Home » RDBMS Server » Performance Tuning » A question about how to code a procedure to use dbms_parallel_execute package for a huge insert (11.2.0.4 on Linux)
A question about how to code a procedure to use dbms_parallel_execute package for a huge insert [message #672876] Tue, 30 October 2018 09:45 Go to next message
orausern
Messages: 826
Registered: December 2005
Senior Member
Hi Experts,

I am on Oracle 11.2.0.4 on Linux. I have a query to tune and a scenario in which the query executes fine for smaller data sets and takes more time for huge data set - when it inserts more than one million rows. Our application timeout is 60 seconds and when the data inserts is more than 1 million we are getting timeout. I want to try out dbms_parallel_execute package for this - to change that query to use this package. This question is specifically about this requirement. I am asking this question to specifically know about how to use DBMS_PARALLEL_EXECUTE package to make an insert go in parallel. (Please do not spend your time on other aspects of tuning as I will raise a new question for it if I need help on that.)

For this I have the following setup: Basically a table with 4 column primary key (to mimic my actual issue) and a simpler insert into it from another table holding 1 million rows. But I am stumped at how to use dbms_parallel_execute for this. So many websites I referred are all giving references on DBMS_PARALLEL_EXECUTE for update statements but not for inserts. If someone can share how the insert can be paralleled - and for a table that does not have a single column primary key but a composite 4 column primary key, that will be very useful to me.

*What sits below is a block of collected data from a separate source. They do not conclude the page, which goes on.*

Simulation summary

formula, space group, case, functional, result
Y₂GaSbO₇, Imma, -, DD-r2SCANH with spin-orbit coupling, calculated VBM–CBM gap 5.49 eV
TaRhPt₂, Pmmn, -, DFT-PBE, heat of formation -0.70 eV/atom
V₂In₇C, R3̄m, -, DFT-r2SCAN, crystallographic density D_x 7.34 g/cm3; atomisation energy per atom 3.51 eV/atom; N(E_F) 0.46 per eV per atom
FeIr₄Zn₃, Im3̄m, -, DFT-r2SCAN, magnetization M 0.00 μB/atom
La2MnCrO6, C2/m, -, DFT-r2SCAN, effective mass of electrons 0.97 m_0
LiCdInS₂, R3m, -, DFT-r2SCAN, high-frequency dielectric constant 6.25; wavenumber of the softest optical phonon 42 cm^-1; highest Γ-point phonon frequency including LO–TO splitting 344 cm^-1; Li vibrational wavenumber (in phase with its own images) 230 cm^-1
anti-Ruddlesden-Popper Na₄OI₂, -, -, r2SCAN+rVV10, effective mass of electrons 0.30 m_0
ThSe₂Cl₂, C2/m, -, DFT-HSE06, calculated direct band gap 2.02 eV
RbVF₆, R3̄, -, DFT-HSE06, calculated VBM–CBM gap 5.16 eV
Zn₂Ge₂SbP₃, C2, -, DFT-HSE06, heat of formation -0.19 eV/atom
defect chalcopyrite zinc selenogallate, I4̄, -, DFT-r2SCAN, magnetization M 0.00 μB/atom
Cs₂VOF₅, I4mm, -, DFT-HSE06, calculated VBM–CBM gap 4.95 eV
LaHoO₂Te, I4mm, temperature: 300, Boltzmann equation in r2SCAN, "directionally averaged lattice thermal conductivity κ_L at room temperature from the r2SCAN phonon BTE 5.17 W/mK; r2SCAN phonon thermal conductivity κ_ph in the direction of poorest heat conduction at room temperature 1.99 W/mK; κ_ph anisotropy (most conductive over least conductive direction) at room temperature in r2SCAN 3.4; mean phonon Γ/ω (r2SCAN, 300 K) 1.8 %; off-diagonal share of the lattice thermal conductivity at room temperature from r2SCAN Boltzmann transport 3 %"
In₂Se₂S, R3m, -, optB86b-vdW, heat of formation -0.51 eV/atom
Os₂BeB, P6̄m2, -, DFT-r2SCAN, magnetization M 0.00 μB/atom
Li₅Sb₄, C2/m, -, r2SCAN+rVV10, volume 21.6 Å^3/atom
AuTh₂N₂, I4/mmm, -, DFT-r2SCAN, volume 20.9 Å^3/atom
KTaN₂, I4̄2d, -, "a calculation of effective masses (r2SCAN on HSE06's structure, without spin-orbit coupling)", magnitude of the exchange splitting of the valence band edge 0.00 eV
Sr₂CdZn₃P₄, Pm, -, DFT-r2SCAN, calculated direct band gap 1.07 eV
CaCd₂Ge₂, I4/mmm, -, "r2SCAN, from the optical spectrum", free-carrier plasma energy 4.61 eV
Na₃Sc(BO₃)₂, P2₁/c, -, GW (G0W0 from r2SCAN), calculated VBM–CBM gap 6.66 eV
CuZnTeI, R3m, -, r2SCAN with spin-orbit coupling, r2SCAN k-linear spin-splitting coefficient at the VBM 0.05 eV Å; valence-band-edge valley splitting calculated with r²SCAN 0.000 meV
LiCu₂NbS₄, P4̄2m, -, r2SCAN+rVV10, static k value 7.8
Mg₂RuZn, Fm3̄m, -, DFT-r2SCAN, magnetization M 0.00 μB/atom
LuPdCd, P6̄2m, "wavelength: 633, thickness: 10", "PBE, for the best-conducting or the mean polarisation", lowest plasmon energy ħω_p (highest-conductivity or averaged polarization) 11.19 eV
RaPdAs₂, Cmcm, -, r2SCAN+rVV10, volume 24.3 Å^3/atom
BaLaNi₃As₃O, P4/nmm, -, DFT-r2SCAN, "spin polarization of the current (negative for minority spin) 0.0 %; smallest principal plasma frequency 0.40 eV; maximum directional plasma frequency ω_p,max 4.90 eV; resistivity–MFP product 14.6 10⁻¹⁶ Ω m²; resistivity–mean free path product along the most favorable axis 9.8 10⁻¹⁶ Ω m²; v_F (rms) 4.64 10⁵ m/s"
GdH2, Fm-3m, -, DFT-r2SCAN, highest Γ-point phonon frequency without LO–TO splitting 1094 cm^-1; wavenumber of the softest optical phonon 889 cm^-1; H vibrational wavenumber (in phase with its own images) 994 cm^-1
MoAl₅, R3̄c, -, DFT-r2SCAN, "spin polarization of the current (negative for minority spin) 0.0 %; smallest principal plasma frequency 3.83 eV; maximum directional plasma frequency ω_p,max 4.11 eV; resistivity–MFP product 21.6 10⁻¹⁶ Ω m²; resistivity–mean free path product along the most favorable axis 19.9 10⁻¹⁶ Ω m²; ρ × λ (worst-case axis) 22.6 10⁻¹⁶ Ω m²"
PbLaLuS₄, Pnma, -, DFT-r2SCAN, clamped-ion permittivity ε_∞ computed with the r2SCAN functional 7.28
YbNiSiF, P4/nmm, -, DFT-r2SCAN, crystallographic density D_x 7.74 g/cm3; energy relative to competing phases 86 meV per atom; atomisation energy per atom 4.96 eV/atom; N(E_F) 0.55 per eV per atom
RbLiBe2F6, P1, -, DFT-HSE06, calculated VBM–CBM gap 10.01 eV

Test data setup ...the sql to be made parallel by dbms_parallel_execute is the last sql at the end of the data setup:


 create table test  
   (owner varchar2(30),  
     object_name varchar2(128),  
    object_id number,  
    object_id_2 number,    
 create_date date default sysdate);  
  
  
create table test2  
   (owner varchar2(30),  
     object_name varchar2(128),  
    object_id number,  
    object_id_2 number,    
 create_date date default sysdate);  
  
  
alter table test add constraint test_pk primary key (owner, object_name, object_id,object_id_2);  
  
alter table test2 add constraint test2_pk primary key (owner, object_name, object_id,object_id_2);  
  
insert /*+ append */ into test select owner, object_name,object_id,1 ,sysdate from dba_objects where object_id is not null;  
  
insert /*+ append */ into test select owner, object_name,object_id,2 ,sysdate from dba_objects where object_id is not null;  
  
  
commit;  
  
  
insert /*+ append */ into test select owner, object_name,object_id,3 ,sysdate from dba_objects where object_id is not null;  
  
commit;  
  
insert /*+ append */ into test select owner, object_name,object_id,4 ,sysdate from dba_objects where object_id is not null;  
  
commit;  
  
insert /*+ append */ into test select owner, object_name,object_id,5 ,sysdate from dba_objects where object_id is not null;  
  
commit;  
  
  
17:56:57 testuser@db>select count(*) from test;  
  
  
  COUNT(*)  
----------  
   1141645  
  
  
--actual sql to be made parallel:..this is to be converted to use dbms_parallel_execute packae  

insert  into test2 select owner, object_name,object_id,object_id_2 ,sysdate from test where object_id is not null;  

Re: A question about how to code a procedure to use dbms_parallel_execute package for a huge insert [message #672877 is a reply to message #672876] Tue, 30 October 2018 10:26 Go to previous messageGo to next message
BlackSwan
Messages: 26766
Registered: January 2009
Location: SoCal
Senior Member
why are you certain that DBMS_PARALLEL_EXECUTE is the optimal solution; especially since you don't know how to actually use it?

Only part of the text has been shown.